Until now it is not possible to classify soils derived from technogenic materials successfully according to the FAO-Legend, Soil Taxonomy or WRB. Many anthropogenic soils key out as Regosols and do not reflect the specificity of the parent material. For practical uses, soil classification is supposed to be (i) ecologically meaningful, (ii) convey information relevant for land use planning and (iii) facilitate land evaluation. The task at hand creates a strong urge to properly represent ecologically relevant soil characteristics and to avoid misleading taxonomic interpretations even for anthropogenic soils.
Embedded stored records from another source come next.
| compound | space group | system | method | remark | result |
|---|---|---|---|---|---|
| trigonal CaMg2As2 (10-11) on tetragonal magnesium fluoride (110) | - | - | ML-r²SCAN+rVV10 with HSE06 band edges | - | barrier height for holes going from CaMg2As2 to MgF2 6.88 eV |
| NbRh/4H-SiC (000-1) | - | - | ML-DFT (r2SCAN) | - | interface energy E_int 0.86 J m⁻² |
| Ca2LaPd | P-4m2, no. 115 | (001) facet | ML-DFT (r2SCAN) | - | electron work function 2.68 eV |
| cubic aluminum phosphide (110)/trigonal SrMg2As2 (10-11) | - | - | ML-r²SCAN+rVV10 | this method failed a lab check | work of separation W_sep 0.60 J m⁻² |
| molybdenum mononitride/3C-SiC (110) | - | - | ML-r²SCAN with HSE06 band edges | this method failed a lab check | ΦBn 0.40 eV |
| Fe5Ir2 | R-3m, no. 166 | (10-14) facet | ML-DFT (r2SCAN) | - | electron work function 4.23 eV |
| melt-quenched amorphous SiO2–Ta2O5–ZrO2–MgO (48.2 mol% SiO2, 17.6 mol% Ta2O5, 17.6 mol% ZrO2, 16.5 mol% MgO) | - | - | ML-r²SCAN+rVV10 | a learned potential made the glass | energy of formation ΔEf -3.07 eV per atom |
| La2Sn5/silicon (111), with Pt segregation | - | - | ML-r²SCAN with HSE06 band edges | this method failed a lab check | ΦBn 0.48 eV |
| Zr5Pd5Cu2Au8 | P2/c, no. 13 | (010) facet | an ML model of the study of adsorption in HSE06 (starting from r²SCAN's structures) | - | S adsorption energy (HSE06) -1.79 eV |
| ZrRu2/AlGaN2 (0001) | - | - | ML-r²SCAN with HSE06 band edges | this method failed a lab check | ΦBn 1.12 eV |
| a-Ni65Ti27Zn8 | - | - | ML-DFT (r2SCAN) | a learned potential made the glass | density ρ 7.67 g/cm^3 |
| SrH2 | P63/mmc, no. 194 | - | ML-DFT (r2SCAN) | - | estimated band gap 1.86 eV |
| Ba3Cu9Mo5O16 | R3m, no. 160 | - | ML-DFT-PBEsol | - | ΔHf -1.55 eV per atom |
| Ni3Ga2Ge | P-62m, no. 189 | (10-10) facet | ML-DFT (r2SCAN) | - | surface energy per unit area 1.55 J m⁻² |
| Ti2WGa2 | P4/mbm | - | ML-DFT (r2SCAN) | - | bulk elastic modulus 161 GPa |
| Sr3LaY4Cu4Sn4 | F-43m, no. 216 | - | ML-DFT (r2SCAN) | - | bulk elastic modulus 55 GPa |
| CsSrBi | Pmmm | (111) surface | ML-DFT (r2SCAN) | - | ionization potential (IP) 2.49 eV |
| BaMgF4 | Cmc21, no. 36 | Li(Mg) center, Δμ at the growth limit of lowest defect ΔHf | ML-r²SCAN with HSE06 band edges | further charges may be stable | formation energy for EF in the middle of the band gap -1.52 eV |
| amorphous Hf70Si17Zr13 oxide | - | - | ML-r²SCAN+rVV10 | a learned potential made the glass | density ρ 7.75 g/cm^3 |
| Zr2GaP | Cmcm, no. 63 | - | ML-DFT (r2SCAN) | - | ΔHf -1.14 eV per atom |
| cubic ScB12 | - | - | ML-DFT (r2SCAN) | - | αV/3 at 300 K 4.7 ×10⁻⁶ K⁻¹ |
| FeP | Pnma, no. 62 | (101) facet | ML-RPBE | - | adsorption energy of atomic oxygen at the GGA-RPBE level 0.19 eV |
| calcium zirconate (001) (orthorhombic perovskite type) covered by iron (110) | - | - | ML-r²SCAN+rVV10 with HSE06 band edges | - | ΦBn 1.44 eV |
| orthorhombic YGe3 (010)/cubic cobalt aluminate (100) | - | - | ML-r²SCAN+rVV10 | this method failed a lab check | work of separation W_sep 2.91 J m⁻² |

With these examples of soils we propose a way to open the WRB for soils deriving and derived on technogenic-anthropogeomorphic materials.

Materials and method

For our current research work we have chosen 69 ashy layers from 5 disposal sites of different age (5 to 30 years) and different methods of disposal (landfilling and sluicing to settling ponds) as well as one site with eolian deposits. The A-horizons were sampled in the depths of 0-2 cm, 2-4 cm and 4-10 cm to detect changes in those horizons which are the most exposed to weathering. From 10 cm to 100 cm the samples were taken in 10 cm intervals, as far as stratification and changes in substrate made it possible.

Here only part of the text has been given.